BURLINGTON, Wash. - Through the latest hunting season, Washington State Department of Fish and Wildlife workers used deer, bear, elk, grouse and other animal decoys to catch poachers.

But they're not just simple decoys. They're lifelike, made with real animal pelts and controlled by a remote control. The legs bend, the heads turn and the tails wag.

Robots, essentially.

"They seem real," said WDFW Sgt. Shawnn Vincent, showing Q13 News the deer decoys used to catch hunters in Skagit County. "They have real deer hide on it."

Often times, the deer decoys are used to catch hunters who are out after regulated hours.

During the season, hunting is allowed from about 6:30 a.m. to 7:30 p.m., depending on the month. Many poachers will go out after dark and use the spotlights on their car to temporarily blind the deer, making them slow to react. This is a poaching technique known as spotlighting.

It's effective, but illegal. It's also easy to spot. Fish and wildlife officers will put the robot deer on the roadside, wag its tail, and wait for poachers.

"We put (the decoys) on forest roads, anywhere people hunt," Vincent said.

The decoys are covered in real deerskin. The eyes glow in the headlights. It's only after a poacher shoots the deer and it doesn't move that the hunters know something is wrong.

"They know something is up after they shoot," Vincent said.

Wildlife officers go out often during the hunting season, which runs from September-November. Often, they don't get any poachers. But a few times, multiple parties have shot the deer in one night.

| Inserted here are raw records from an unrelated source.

First-principles data

* TaMoN in No. 129: HISS+SOC density of states within about 0.2 eV of the Fermi level 0.202 states/eV per atom
* Pd5SiP in P4/mmm, on the lattice of Ni5SiP: r²SCAN density of states within about 0.2 eV of the Fermi level 0.306 states/eV per atom
* WMoSn in I4/mmm, at 4.5 GPa: r2SCAN+rVV10 density of states within about 0.2 eV of the Fermi level 0.269 states/eV per atom
* VMoNbS6 in No. 8, (001) biaxial strain, ε = -1%: r2SCAN+D3(BJ) density of states within about 0.2 eV of the Fermi level 0.282 states/eV per atom, energy relative to the unstrained cell 2.877 meV/atom, mean in-plane stress, positive in tension -2.674 GPa
* HfZn2 in No. 191: DFT-LDA density of states within about 0.2 eV of the Fermi level 0.641 states/eV per atom, mean Fermi velocity 4.497 10⁵ m/s
* dititanium nitride in No. 58, lattice parameters set to Hf2N values: HSE density of states within about 0.2 eV of the Fermi level 0.434 states/eV per atom
* TiReSSe3 in No. 156: HSE06+D3(BJ) density of states within about 0.2 eV of the Fermi level 0.348 states/eV per atom, spin polarisation near the Fermi level 83.69 %, largest spin moment on one atom 0.634 μB
* orthorhombic platinum monogermanide: DFT-LDA density of states within about 0.2 eV of the Fermi level 0.239 states/eV per atom
* Fe3PtB2 in No. 42, lattice parameters set to Fe3NiB2 values: HSE density of states within about 0.2 eV of the Fermi level 0.256 states/eV per atom, spin polarisation near the Fermi level -24.75 %, largest spin moment on one atom 2.930 μB
* AuMgCuZn in No. 216, lattice parameters set to AuAgCuZn values: WC density of states within about 0.2 eV of the Fermi level 0.258 states/eV per atom, mean Fermi velocity 12.70 10⁵ m/s
* ZrTiVN3 in No. 44: AM05 density of states within about 0.2 eV of the Fermi level 0.548 states/eV per atom
* infinite-layer SrCuO2 in No. 123: OFR2 density of states within about 0.2 eV of the Fermi level 0.176 states/eV per atom, mean Fermi velocity 6.843 10⁵ m/s
* Ta5Re in No. 123: HSEsol density of states within about 0.2 eV of the Fermi level 0.652 states/eV per atom
* SrMg2PtPb in No. 107: HSE density of states within about 0.2 eV of the Fermi level 0.521 states/eV per atom, shear modulus (Hill average) 13.46 GPa, Young's modulus (Hill average) 37.07 GPa, elastic constant C11 60.12 GPa, elastic constant C12 37.36 GPa, elastic constant C13 49.21 GPa
* Ti4GeC2P in P-6m2: HSE (remark: doubtful: the average over energy may be far from the value at the Fermi level itself, and can even change the other way) density of states within about 0.2 eV of the Fermi level 0.299 states/eV per atom
* Pt2PdSi in No. 69, lattice parameters set to Pt2PdAl values: LAK density of states within about 0.2 eV of the Fermi level 0.237 states/eV per atom
* CuSn3O4 in No. 38: HSE density of states within about 0.2 eV of the Fermi level 0.172 states/eV per atom
* TaNb2Au3 in No. 123: GGA-PBEsol density of states within about 0.2 eV of the Fermi level 0.801 states/eV per atom, shear modulus (Hill average) 75.99 GPa, Young's modulus (Hill average) 203.1 GPa, elastic constant C11 294.0 GPa, elastic constant C12 130.2 GPa, elastic constant C13 183.0 GPa
* Ir3Au in R-3m: GGA-PBEsol density of states within about 0.2 eV of the Fermi level 0.913 states/eV per atom, mean Fermi velocity 5.261 10⁵ m/s
* TiNb5N3 in No. 8: vdW-DF3-opt2 density of states within about 0.2 eV of the Fermi level 0.351 states/eV per atom
* SrZrSe2 in P63/mmc: GGA-PBEsol density of states within about 0.2 eV of the Fermi level 0.386 states/eV per atom
* V5Al in Cmmm, at 10 GPa: HISS density of states within about 0.2 eV of the Fermi level 0.505 states/eV per atom
* SrAu2Ge2 in No. 139: HSE density of states within about 0.2 eV of the Fermi level 0.357 states/eV per atom
* CuZr2Sb3 in No. 115: GGA-PBEsol density of states within about 0.2 eV of the Fermi level 0.586 states/eV per atom, shear modulus (Hill average) 50.35 GPa, Young's modulus (Hill average) 130.0 GPa, elastic constant C11 157.6 GPa, elastic constant C12 78.62 GPa, elastic constant C13 72.15 GPa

Six people were caught with the decoy deer this season in Skagit County alone. Vincent said dozens of poachers have been caught across the state.

Vincent said decoys are a great way to keep a healthy big-game population.

"Our populations - our deer, our elk, whatever in this state - they're not at the highest right now," Vincent said. "They've definitely been higher."

He sees cracking down on illegal shooting as a way to maintain a harvest for the future.

"Poaching and people going out and taking these illegally, it's taking away from the youth, the kids, everyone else," Vincent said. "This is just one way of combating that."

Anyone who spots a poacher is encouraged to call 911 or their local WDFW office.